Dubai: As Egypt becomes more and more polarized between the Muslim Brotherhood demonstrations and the military crackdown, one campaign hopes to draw attention to those who reject both alternatives.

#Masmou3, meaning “heard” in Arabic, is a campaign started on August 17, calling on Egyptians who stand in the middle to make themselves heard every night after curfew by banging pots and pans.

“Against the Brotherhood and the traders in religion? Against the state’s arbitrary steps and widespread chaos? Every day at 9 pm, open your window, beat a pan for five minutes and make your voice heard,” explains the campaign’s Twitter page. 

Supporters have taken to tweeting their participation and recording it with pictures and video.

On August 18, @BahyeaMasr tweeted: “@masmou3 I just banged hard on my pan in the balcony @9pm...I refuse the black and white narrative of MB and Military! I refuse the silence!” @maisirry also tweeted: “Less than an hour till I bang my pots in my nighty from my balcony like a crazy woman. Anyone gonna echo that in Helio tonight? @masmou3.”

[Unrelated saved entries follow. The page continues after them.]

First-principles data

crystal; symmetry; system; functional; remark; formation energy with the Fermi level at midgap [eV]
spinel Mg2GeO4; -; Mg self-interstitial (Mg_i), under the most favorable growth conditions for the defect; r²SCAN with HSE06 band edges; further charges may be stable; 3.83
HgCdS2; Pna21; S on Hg's site, in the growth that favours it most; r²SCAN+rVV10 with HSE06 band edges; -; 1.72
MgCd3Te4 (magnesium cadmium telluride); P-43m, cubic; In substituting for Cd (In_Cd), under the most favorable growth conditions for the defect; r²SCAN+rVV10 with HSE06 band edges; further charges may be stable; 0.07
beta-Si3N4; -; Na substituting for Si (Na_Si), under the most favorable growth conditions for the defect; r²SCAN with HSE06 band edges; -; 5.60
ZnZrNb2O8 (zinc zirconium niobium oxide); P2, monoclinic; Al substituting for Zr (Al_Zr), under the most favorable growth conditions for the defect; r²SCAN with HSE06 band edges; further charges may be stable; 0.37
CaTiTeO6; P312; Ca on Ti's site, in the growth that favours it most; r²SCAN with HSE06 band edges; further charges may be stable; 4.19
BaZn3Sn4O12 (barium zinc tin oxide); Im-3, cubic; H in an interstitial position (H_i), under the most favorable growth conditions for the defect; r²SCAN with HSE06 band edges; -; -0.42
As1 Cs1 O4 Pb1; P2_1/m, monoclinic; F substituting for O (F_O), 2e position (0.91, 0.25, 0.69), grown under conditions most conducive to this defect; r²SCAN with HSE06 band edges; -; 0.94
In4Se3 (indium selenide); Pnnm, orthorhombic; As substituting for Se (As_Se), at (0.35, 0.1, 0), Wyckoff 4g, synthesis conditions most conducive to this defect; r²SCAN+rVV10 with HSE06 band edges; -; 0.54
zinc blende GaSb; -; Sb self-interstitial (Sb_i), under the most favorable growth conditions for the defect; r²SCAN+rVV10 with HSE06 band edges; -; 3.46
Cd1 Mo1 O6 Te1; P-42_1m, tetragonal; Tm substituting for Cd (Tm_Cd), under the most favorable growth conditions for the defect; r²SCAN+rVV10 with HSE06 band edges; further charges may be stable; -0.41
KNaLaNbO5; P4/nmm; Pm on Na's site, in the growth that favours it most; r²SCAN with HSE06 band edges; -; -1.76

Noise protests are not new – last year, an international movement called Global Noise organized worldwide protests against austerity, with people marching in the streets banging pots and pans. But the idea for this campaign came out of the recently imposed curfew, said campaign organizers. “We thought of the creepy silence that falls on Egypt at curfew time, allowing you to hear what the constant noise of our busy cities would never allow you to hear,” organizers said in an email. “So we decided to break that silence, both symbolically and through our actions.”

The #masmou3 campaign told Gulf News that their message is “simple and clear.” Those who “disapprove both of Islamist dictatorship and military dictatorship, are entitled to express [their] opinion and to carve a space in the oppressive silence imposed on [them] by intimidations, curfews and other threats of being called a traitor.”

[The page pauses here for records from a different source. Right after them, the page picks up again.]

Simulation summary

With r2SCAN meta-GGA, we obtain for monoclinic H2 Na1 Nb1 O4 (Pc, no. 7) a density of 3.66 g/cm³, an energy above competing phases of 62 meV/atom and a cohesive energy of 4.99 eV/atom.
Calculations on tetragonal Ba2 Na1 Po4 Tl1 (I$\bar{4}$2m, no. 121) with r²SCAN+rVV10 (remark: without LO-TO splitting) yield a highest zone-center phonon of 134 cm⁻¹.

{"formula": "polar orthorhombic (Pca21) ZrO2 with Ge on 6.25% of the cation sites", "case": "clamped to the polar phase's (001) plane at 0% biaxial strain, in its own lowest orientation, one quasi-random Zr30Ge2O64 cell", "xc": "r2SCAN meta-GGA", "remark": "not checked against measurements", "shortest lattice parameter of the pseudocubic cell [Å]": 5.053, "length of the middle pseudocubic axis [Å]": 5.082, "longest pseudocubic lattice parameter [Å]": 5.318}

DFT results

Task: estimate the ωB97M-V//ωB97X-D3(BJ) result for gaseous Si(iBu)Cl3 (name: trichloro(isobutyl)silane).
Answer: electron affinity (adiabatic) 0.28 eV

Pd2Si (P-62m)
functional: PBEsol
formation enthalpy: -0.8 eV per atom
experimental value: formation enthalpy -240.2 kJ/mol, or -0.8297 eV/atom

AlGa2Li3S6 (Cm)
functional: RPA@r²SCAN
remark: doubtful: it includes the strain energy of another functional's geometry
formation enthalpy: -1.2 eV per atom

CoNiPdPt (I-4m2)
functional: r2SCAN
remark: doubtful: the cell isn't fully relaxed
formation enthalpy: 0.0 eV per atom

Hf3N8Sc2Zr3 (Fmmm)
functional: N12
formation enthalpy: -1.7 eV per atom

GaPtSc (Pnma)
functional: r²SCAN+SOC
remark: doubtful: it includes the strain energy of another functional's geometry
formation enthalpy: -1.2 eV per atom

Na4H4ClF7 (Cm)
functional: LDA
remark: doubtful: it includes the strain energy of another functional's geometry
formation enthalpy: -2.4 eV per atom

HfNbO8Ta2 (Pmmm)
functional: SevenNet-0 (machine-learned potential)
formation enthalpy: -2.8 eV per atom

VPd3 (Pm-3m)
functional: HSE06
remark: not the ground state; doubtful: it includes the strain energy of another functional's geometry
formation enthalpy: -0.5 eV per atom

As2In3P (P-3m1)
functional: r2SCAN
formation enthalpy: -0.1 eV per atom

Co3IrNi (R3m)
functional: BEEF-vdW
remark: doubtful: it includes the strain energy of another functional's geometry
formation enthalpy: 0.1 eV per atom

Cu4Mg2SiGeS8 (Amm2)
functional: r2SCAN
formation enthalpy: -0.8 eV per atom

BaPd2Ga (Pmmn)
functional: HSE06
remark: doubtful: it includes the strain energy of another functional's geometry
formation enthalpy: -0.8 eV per atom

HfMg3Sc4 (P4/mmm)
functional: r2SCAN
formation enthalpy: 0.0 eV per atom

AlCu2Hf (P63/mmc)
functional: PBEsol
formation enthalpy: -0.3 eV per atom

ScPtIn2 (Cmcm)
functional: r2SCAN
formation enthalpy: -0.8 eV per atom

Zr5TaRu8AlGa (P2/m)
functional: PBEsol
formation enthalpy: -0.6 eV per atom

Campaign organizers refused to identify themselves, saying that they did not want to attract attention to themselves and that they could not add more to the narrative than those participating.

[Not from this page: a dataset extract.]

formula; symmetry; system; functional; remark; result
monoclinic zirconium dioxide; P21/c, no. 14; complex of an O vacancy and a C substitutional on O, charge 0, on the O site with 3 Zr at 2.05 to 2.16 Å and the O site with 4 Zr at 2.15 to 2.27 Å, atom: Zr with 5 O at 2.07 to 2.32 Å and 1 C at 2.09 Å, 2.1 Å from the defect; PBEsol ΔSCF on r2SCAN geometries; such values missed their lab check, which had only other elements; Zr 3d binding energy shift with respect to the pristine bulk -1.09 eV
HfZrO4; Pc; vacancy of Hf, polar orthorhombic phase, Hf and Zr in alternate (001) planes, charge -4, atom: Zr with 7 O at 1.96 to 2.43 Å, 3.6 Å from the defect; HSE06 ΔSCF on r2SCAN geometries; such values missed their lab check, which had only other elements; Zr 3d binding energy shift with respect to the pristine bulk -0.87 eV
orthorhombic Hf0.5Zr0.5O2(100) on amorphous SiO2; -; "Zr atom (bonded to 7 O at 2.04 to 2.25 Å; 6.3 Å into the orthorhombic Hf0.5Zr0.5O2 from the interface) in a stack"; r2SCAN ΔSCF on HSE06 geometries; "atoms' shifts narrowly missed their lab check; one small model of the interface; the alloy is an ordered stand-in"; Zr 3d XPS chemical shift referenced to the mean line in the interior of the orthorhombic Hf0.5Zr0.5O2 -0.01 eV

But it’s unclear just how many in Egypt have not chosen sides between the Muslim Brotherhood and the military, and while #masmou3 says its campaign aims to reveal support for a third way, there is concern that there may not be enough people in Egypt who support such thinking.

Aya Sabry, a professional trainee at the American University of Cairo Press, told Gulf News via social media,  “I don't think they [those who reject both the Islamists and the military] are a majority.”

“A lot of people are focusing on the short-run, on the current political scene, and therefore, they seem to be compelled to choose sides, because it doesn't seem possible to have two winners when violence has already been used, since the possibility of retaliation is strong,” she said.

Still, Sabry said she felt the campaign was “significant symbolically,” although she was unsure what it could achieve in the short-term.

But the #masmou3 campaign seems less concerned with that, telling Gulf News, “What we hope to gain is to establish what not only we are "against", but especially what we are for.”

“What we are for are the founding and basic principles to any peaceful, inclusive, egalitarian,  constructive and human society, principles that the Mubarak regime was unable to embody, that the Muslim Brotherhood was adamant to suppress, principles that the Military and the Police State are determined to crush,” it said.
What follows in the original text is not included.